If Ennis is to prove himself the next great welterweight of the modern era – Floyd Mayweather, Manny Pacquiao and Terence Crawford are the others – then the day will no doubt come when many of that audience reflect fondly on their memories of having spoken to him. When he answered that Mayweather, Roy Jones Jnr, Pernell Whittaker and James Toney were among his favorite fighters it was difficult to avoid the conclusion that Mayweather wouldn't have handled a similar occasion with anything like the same consistent grace. The solitary time a question led to a slightly different reaction from him was because it surrounded whether he could beat Jake Paul. That he wasn’t instead asked about Mayweather or Crawford was another reminder of the ability of the particularly limited Paul to market himself, but Ennis saw the funny side of what he had been asked before making clear what he felt when after almost instinctively scoffing – he said: “Jake Paul’s not a fighter for real. For sure, yes [I could beat him].”

Ennis was joined on Tuesday by his manager Everett McNeely; his father and trainer Derek “Bozy”, who off the back of Ennis’s success has become one of the world’s most sought-after trainers, wasn’t yet in town. The professional “Boots” Ennis, regardless, has decided to remain in Atlantic City from Tuesday until after his 34th fight, even though he is aware that his home is only in the region of an hour away by car. 

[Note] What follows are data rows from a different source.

Relaxed structures: ZrTi2Sn2Se10

Sheets with different numbers of layers were taken from layered ZrTi2Sn2Se10, stacked as in the bulk. Each sheet stands free in vacuum, and its atoms and in-plane lattice relaxed.

ZrTi2Sn2Se10 (C2/m), relaxed in rVV10:
{"group": "C2/m", "cell": {"a": 13.808, "b": 3.775, "c": 14.595, "beta": 93.29}, "sites": [["Se", "4i", 0.0297, 0, 0.1844], ["Se", "4i", 0.0589, 0.5, 0.63], ["Se", "4i", 0.1394, 0.5, 0.9869], ["Se", "4i", 0.1601, 0, 0.4118], ["Se", "4i", 0.231, 0, 0.7948], ["Sn", "4i", 0.1966, 0, 0.6024], ["Ti", "4i", 0.1037, 0.5, 0.8126], ["Zr", "2a", 0, 0, 0]]}

A sheet of ZrTi2Sn2Se10 (C2/m), 1 layer, relaxed in r2SCAN+D3(BJ):
15
Lattice="16.2821 -0.0038 0 -0.4224 3.6883 0 0 0 16.2673" pbc="T T F"
Se 8.573 0.982 6.534
Se 15.021 1.72 6.513
Se 11.696 3.208 6.534
Se 2.243 0.257 6.72
Se 4.973 2.438 6.666
Ti 12.956 1.484 7.959
Zr 0 0 8.134
Sn 6.387 0.731 8.145
Sn 9.473 2.953 8.122
Ti 2.903 2.201 8.308
Se 13.617 3.428 9.547
Se 10.886 1.247 9.601
Se 4.164 0.477 9.734
Se 7.287 2.703 9.734
Se 0.838 1.964 9.755

A sheet of ZrTi2Sn2Se10 (C2/m), 1 layer, relaxed in rVV10:
15
Lattice="16.5399 0.0007 0 -0.428 3.7378 0 0 0 16.2673" pbc="T T F"
Se 11.912 3.258 6.447
Se 8.705 0.997 6.484
Se 15.318 1.754 6.455
Se 4.981 2.464 6.681
Se 2.293 0.263 6.756
Ti 13.2 1.512 7.85
Zr 0 0 8.134
Sn 6.484 0.743 8.141
Sn 9.627 2.996 8.126
Ti 2.912 2.227 8.417
Se 13.819 3.476 9.511
Se 11.131 1.275 9.586
Se 4.2 0.481 9.82
Se 0.793 1.984 9.812
Se 7.407 2.742 9.784

A sheet of ZrTi2Sn2Se10 (C2/m), 2 layers, relaxed in r2SCAN+D3(BJ):
30
Lattice="16.2772 -0.0039 0 -0.4223 3.6875 0 0 0 22.3642" pbc="T T F"
Se 8.584 0.983 6.471
Se 14.989 1.716 6.49
Se 11.712 3.209 6.53
Se 4.966 2.437 6.606
Se 2.239 0.256 6.672
Ti 12.949 1.483 7.997
Zr 0.001 0 8.082
Sn 6.393 0.732 8.068
Sn 9.482 2.954 8.061
Ti 2.899 2.2 8.267
Se 10.858 1.243 9.58
Se 13.638 3.43 9.552
Se 4.169 0.477 9.677
Se 0.84 1.964 9.702
Se 7.28 2.702 9.662
Se 2.094 0.24 12.663
Se 15.042 1.723 12.687
Se 11.509 3.186 12.702
Se 8.353 0.957 12.784
Se 5.151 2.458 12.812
Ti 0.035 0.004 14.098
Sn 12.819 1.468 14.296
Zr 2.933 2.204 14.283
Sn 9.307 2.934 14.303
Ti 6.262 0.717 14.367
Se 0.695 1.948 15.692
Se 7.078 2.678 15.834
Se 13.823 3.451 15.758
Se 4.222 0.484 15.874
Se 10.627 1.217 15.893

A sheet of ZrTi2Sn2Se10 (C2/m), 2 layers, relaxed in rVV10:
30
Lattice="16.5594 0.0014 0 -0.4284 3.7408 0 0 0 22.3642" pbc="T T F"
Se 15.273 1.749 6.442
Se 8.746 1.002 6.455
Se 11.942 3.262 6.51
Se 5.001 2.468 6.608
Se 2.286 0.262 6.67
Ti 13.215 1.513 7.963
Zr 0.011 0.001 8.059
Sn 6.505 0.745 8.069
Sn 9.66 3.001 8.106
Ti 2.921 2.229 8.331
Se 11.112 1.272 9.631
Se 13.897 3.486 9.561
Se 4.197 0.481 9.739
Se 0.812 1.988 9.731
Se 7.393 2.742 9.736
Se 2.174 0.249 12.633
Se 15.348 1.758 12.625
Se 11.723 3.237 12.629
Se 8.434 0.966 12.733
Se 5.22 2.493 12.803
Ti 0.065 0.007 14.033
Sn 13.04 1.493 14.295
Zr 2.975 2.236 14.306
Sn 9.457 2.978 14.259
Ti 6.33 0.725 14.401
Se 0.7 1.975 15.695
Se 14.116 3.511 15.756
Se 4.272 0.489 15.922
Se 10.8 1.237 15.91
Se 7.175 2.717 15.854

Ti -0.862 7.468 8.389
Ti 4.311 7.468 8.389
N 3.452 0.004 9.636
N 8.629 0.001 9.625
N 0.862 1.494 9.617
N 6.033 1.499 9.624
N -1.722 2.992 9.636
N 3.456 2.988 9.625
N 0.86 4.487 9.625
N 6.036 4.481 9.617
N -1.718 5.975 9.626
N 3.452 5.979 9.636
N -4.314 7.473 9.625
N 0.863 7.468 9.617
Ti 0.009 0.015 10.873
Ti 2.572 1.507 10.872
Ti 7.752 1.48 10.867
Ti 0.019 2.983 10.872
Ti 5.183 3.002 10.873
Ti 2.58 4.467 10.868
Ti 7.746 4.495 10.873
Ti 0.009 5.989 10.873
Ti 5.194 5.969 10.872
Ti -2.595 7.454 10.868
Ti 2.573 7.482 10.872
Ti 0.019 8.955 10.873
N 1.723 2.985 12.029
N 6.897 5.972 12.035
N 1.723 8.959 12.029
N 1.713 0.006 12.095
N -0.852 1.488 12.097
N 4.317 1.503 12.114
N 6.887 2.992 12.095
N -0.855 4.491 12.115
N 4.322 4.474 12.097
N 1.714 5.98 12.095
N -0.85 7.461 12.097
N 4.317 7.478 12.115
Ti 8.557 0.026 13.182
Ti 6.09 1.449 13.182
Ti 0.893 1.545 13.179
Ti 3.383 3.01 13.182
Ti 8.609 2.967 13.173
Ti 0.918 4.437 13.182
Ti 6.065 4.528 13.179
Ti -1.785 5.999 13.181
Ti 3.437 5.954 13.173
Ti -4.259 7.428 13.182
Ti 0.895 7.518 13.179
Ti -1.739 8.94 13.173
F -0.002 0.012 14.347
F 5.172 2.983 14.346
F 0.011 5.979 14.347
F 5.155 0.009 14.434
F 2.606 1.482 14.438
F -0.019 2.999 14.434
F -2.569 4.475 14.439
F 5.16 5.986 14.437
F 2.608 7.458 14.437
F 7.773 1.516 14.484
F 2.602 4.502 14.483
F -2.576 7.484 14.486
Cl 5.815 4.108 17.244
Cl -1.258 5.982 17.269
Cl -4.525 7.88 17.264
Hf -3.44 5.987 18.003
Cl -3.451 5.976 20.302

A slab (Cl4F12HfN36O12Ti48), relaxed in r2SCAN+rVV10 with the first 48 atoms held:
113
Lattice="10.3475 0 0 -5.1737 8.9612 0 0 0 30" pbc="T T F"
O 1.725 0 5
O 6.898 0 5
O -0.862 1.494 5
O 4.311 1.494 5
O 1.725 2.987 5
O 6.898 2.987 5
O -0.862 4.481 5
O 4.311 4.481 5
O -3.449 5.974 5
O 1.725 5.974 5
O -0.862 7.468 5
O 4.311 7.468 5
Ti 3.449 0 5.95
Ti 8.623 0 5.95
Ti 0.862 1.494 5.95
Ti 6.036 1.494 5.95
Ti -1.725 2.987 5.95
Ti 3.449 2.987 5.95
Ti 0.862 4.481 5.95
Ti 6.036 4.481 5.95
Ti -1.725 5.974 5.95
Ti 3.449 5.974 5.95
Ti -4.311 7.468 5.95
Ti 0.862 7.468 5.95
N 0 0 7.17
N 5.174 0 7.17
N 2.587 1.494 7.17
N 7.761 1.494 7.17
N 0 2.987 7.17
N 5.174 2.987 7.17
N -2.587 4.481 7.17
N 2.587 4.481 7.17
N 0 5.974 7.17
N 5.174 5.974 7.17
N -2.587 7.468 7.17
N 2.587 7.468 7.17
Ti 1.725 0 8.389
Ti 6.898 0 8.389
Ti -0.862 1.494 8.389
Ti 4.311 1.494 8.389
Ti 1.725 2.987 8.389
Ti 6.898 2.987 8.389
Ti -0.862 4.481 8.389
Ti 4.311 4.481 8.389
Ti -3.449 5.974 8.389
Ti 1.725 5.974 8.389
Ti -0.862 7.468 8.389
Ti 4.311 7.468 8.389
N 3.447 0.006 9.625
N 8.623 0 9.617
N 0.869 1.495 9.625
N 6.039 1.498 9.636
N -1.726 2.993 9.625
N 3.45 2.988 9.617
N 0.865 4.485 9.636
N 6.042 4.482 9.625
N -1.724 5.974 9.617
N 3.447 5.98 9.625
N -4.309 7.472 9.635
N 0.868 7.469 9.625
Ti 10.333 0.014 10.872
Ti 2.595 1.508 10.873
Ti 7.78 1.488 10.872
Ti -0.007 2.974 10.868
Ti 5.16 3.001 10.872
Ti -2.578 4.495 10.873
Ti 2.606 4.476 10.872
Ti -0.014 5.988 10.872
Ti 5.166 5.96 10.867
Ti -2.568 7.462 10.872
Ti 2.595 7.482 10.873
Ti -0.008 8.948 10.867
N 9.485 1.49 12.03
N 4.311 4.48 12.029
N -0.865 7.465 12.029
N 1.731 0.011 12.114
N 4.3 1.5 12.096
N 1.736 2.981 12.096
N 6.904 2.997 12.115
N -0.873 4.486 12.096
N -3.437 5.966 12.095
N 1.73 5.984 12.115
N 4.299 7.474 12.095
N 1.735 8.954 12.096
Ti 8.652 0.051 13.179
Ti 0.798 1.519 13.182
Ti 6.024 1.472 13.173
Ti -1.669 2.941 13.181
Ti 3.48 3.041 13.177
Ti 0.85 4.459 13.173
Ti 5.972 4.506 13.182
Ti 3.503 5.931 13.182
Ti -1.694 6.025 13.179
Ti 6.024 7.447 13.166
Ti 0.795 7.493 13.181
Ti -1.67 8.918 13.181
F 2.594 1.505 14.342
F -2.58 4.479 14.344
F 2.582 7.472 14.346
F 7.742 1.504 14.436
F 5.194 2.978 14.436
F 2.569 4.493 14.436
F 0.019 5.963 14.436
F -2.612 7.481 14.436
F -5.15 8.946 14.437
F 5.185 0.022 14.483
F 0.013 3.008 14.483
F 5.19 6.002 14.483
Cl 2.008 0.455 17.264
Cl -3.144 5.643 17.262
Cl 3.922 7.517 17.259
Hf -4.246 7.524 18.004
Cl -4.246 7.524 20.303

A slab (Cl4F12HfN36O12Ti48), relaxed in r2SCAN+rVV10 with the first 48 atoms held:
113
Lattice="10.3475 0 0 -5.1737 8.9612 0 0 0 30" pbc="T T F"
O 1.725 0 5
O 6.898 0 5
O -0.862 1.494 5
O 4.311 1.494 5
O 1.725 2.987 5
O 6.898 2.987 5
O -0.862 4.481 5
O 4.311 4.481 5
O -3.449 5.974 5
O 1.725 5.974 5
O -0.862 7.468 5
O 4.311 7.468 5
Ti 3.449 0 5.95
Ti 8.623 0 5.95
Ti 0.862 1.494 5.95
Ti 6.036 1.494 5.95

“I don’t care – I’m locked in, we’re ready to roll,” he similarly responded to one member of his promoter Matchroom’s social media team when they asked about the 30-year-old Stanionis’ absence, apparently in the hope that he would be critical. “I don’t care,” he then laughed

Ennis, by then, had finished his Q&A session, paused briefly to watch the highlights of his convincing victory in 2023 over Roiman Villa that were being shown, and then seamlessly found the net with the basketball he had picked up while the children and teenagers queued to use VR headsets with which they could box. He, once again, had succeeded in giving very little away. He wasn’t, however, shy when predicting that his 34th victory would come inside the distance on Saturday night.